Some critics had called for criminal charges against the mother, who was with the boy at the zoo, for reckless endangerment. Police and prosecutors did not provide the name of the mother, but multiple media reports identified her as 32-year-old Michelle Gregg, who works as a preschool administrator.

The boy suffered a concussion and some scrapes but escaped serious injury. The family previously said it does not intend to sue the zoo.

“I am very sorry about the loss of this gorilla but nothing about this situation rises to the level of a criminal charge,” Hamilton County prosecutor Joseph Deters said on Monday.

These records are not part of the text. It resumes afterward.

DFT results

When CdMgS₂ (P1) is calculated with PET-MAD-S 1.6 (machine-learned potential), the formation energy from the elements is -1.19 eV per atom.
When La₂GeSi (Amm2) is calculated with TPSS (remark: doubtful: it includes the strain energy of another functional's geometry), the formation energy from the elements is -0.81 eV per atom.
We ran r²SCAN on ZnHgBe₂S₄ (Cm) and found that its formation energy from the elements is -0.82 eV per atom.
When Tb₂LaK₃S₆ (C2/m) is calculated with MACE-MPA-0 (machine-learned potential), the formation energy from the elements is -1.91 eV per atom.
When K2PtSe2 (Cmc21) is calculated with TM (remark: doubtful: it includes the strain energy of another functional's geometry), the formation energy from the elements is -0.89 eV per atom.
We ran r²SCAN+SOC on InAu₅ (P4/mmm) and found that its formation energy from the elements is -0.07 eV per atom.
When CdCu₂SiS₄ (Pc) is calculated with HSE06, the formation energy from the elements is -0.66 eV per atom.
We ran r²SCAN+SOC on Si4GeSn3 (Cmm2) (remark: doubtful: it includes the strain energy of another functional's geometry) and found that its formation energy from the elements is 0.15 eV per atom.
We ran r²SCAN+rVV10 on Zr3NiO (Cmcm) and found that its formation energy from the elements is -1.44 eV per atom.
When SnTaTi₂ (Ama2) is calculated with MACE-MPA-0 (machine-learned potential), the formation energy from the elements is -0.25 eV per atom.
We ran vdW-DF2 on RuTi₃ (Immm) and found that its formation energy from the elements is -0.41 eV per atom.
When HfSnTe3S (P-1) is calculated with rVV10 (remark: doubtful: it relaxed to a cell whose proportions differ from the given one's by over 8%), the formation energy from the elements is -0.55 eV per atom.
We ran r²SCAN+SOC on Au₂CuY (I4/mmm) (remark: doubtful: it includes the strain energy of another functional's geometry) and found that its formation energy from the elements is -0.54 eV per atom.
We ran MS1 on PtBaSO₆ (P312) and found that its formation energy from the elements is -1.39 eV per atom.
When Y3NiLi2Al3 (P-62m) is calculated with r²SCAN, the formation energy from the elements is -0.35 eV per atom.
We ran LDA on Zn₇MgS₆O₂ (P3m1) and found that its formation energy from the elements is -1.14 eV per atom.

LAK on r2SCAN geometries gives an O atom (bonded to 1 In, 1 Ga and 2 Zn at 1.87 to 2.15 Å) in amorphous InGaZnO4 (defect-free, quenched sample 3) (remark: such values missed their lab check; a learned potential made the glass) a C_Q(¹⁷O) of -1.41 MHz.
* MgSiSe3, freestanding sheet: PBE mean nearest-neighbour distance 2.541 Å, thickness excluding van der Waals radii 6.457 Å, a-axis lattice constant 3.641 Å, d_avg (Se site to first-shell neighbours) 2.660 Å
* WTeCrO9 [P3m1]: PBE (remark: doubtful) mean nearest-neighbour distance 1.840 Å
* PdNb2Te6, sheet, +1.5% biaxial strain in its plane: r2SCAN mean nearest-neighbour distance 2.730 Å, thickness excluding van der Waals radii 4.177 Å, minimum first-shell distance around Nb 2.830 Å, d_max from Nb to its first coordination shell 2.971 Å
* CoNi2Cu2 [R3m], (0001)-plane biaxial strain: -1.5%, cell clamped out of plane: PBEsol mean nearest-neighbour distance 2.421 Å, minimum first-shell distance around Cu 2.430 Å, d_max from Cu to its first coordination shell 2.504 Å
* VMoCl6 [P-31m], cell parameters taken from VMoBr6: rVV10 mean nearest-neighbour distance 2.436 Å, avg. NN distance at the Cl site (2 neighbors) 2.447 Å
* TiTaN2 [P4/mmm], (001)-plane biaxial strain: +3%, cell clamped out of plane: PBEsol mean nearest-neighbour distance 2.144 Å, minimum first-shell distance around Ta 2.144 Å, d_max from Ta to its first coordination shell 2.219 Å
* HfNiGe [F-43m], (001)-plane biaxial strain: +2%, cell clamped out of plane: PBEsol mean nearest-neighbour distance 2.538 Å, minimum first-shell distance around Hf 2.538 Å, d_max from Hf to its first coordination shell 2.538 Å
* AgCuCoSn [Pmm2], +4.5% shear strain between [010] and [100]: PBEsol mean nearest-neighbour distance 2.618 Å, minimum first-shell distance around Ag 2.722 Å, d_max from Ag to its first coordination shell 2.963 Å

DFT results

Crystal  Symmetry  System  measured  Theory  Remark  Calculated smallest direct gap [eV]
Pb3WO5BrCl  Cmcm  under biaxial strain of -3% in the (010) plane, other dimensions fixed  -  PBEsol0  -  4.251
WMoS4  P-6m2  biaxially strained by -2% in the (0001) plane  unstrained WMoS4 (alloy, P63/mmc): smallest direct gap 1.85 eV (photoluminescence)  HSE06@PBE  -  2.519
rock-salt GeTe  -  -  -  HSE06 hybrid DFT  doubtful: the step to a band edge, which was taken from another method's bands, may not hold here  0.344
GaAlN2  P3m1  -  -  PBE+D2  -  2.764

“Had she been in the bathroom smoking crack and let her kids run around the zoo that’d be a different story,” he told reporters on Monday. “She was attending to her children by all witness accounts and the 3-year-old just scampered off.”

He said the mother, according to witnesses, never placed her son in danger and only turned away for a few seconds to deal with another child.

“If anyone doesn’t believe a 3-year-old can scamper off very quickly, they’ve never had kids because they can and they do,” he added.

Deters also said he was glad the zoo had changed the gorilla enclosure to prevent a repeat of the incident. It will reopen Tuesday with a higher barrier and added knotted rope netting.

The family was pleased with the prosecutor’s decision.

“This is one more step in allowing us to put this tragic episode behind us and return to our normal family life,” the family said in a statement.

The boy was at the zoo with his mother, three sisters, ages 7, 4 and 1, and family friends when he climbed over a 3-foot barrier and fell 15 feet into a moat, according to the Hamilton County prosecutor’s office and witnesses.

The gorilla dragged the child through the enclosure before zoo officials shot him.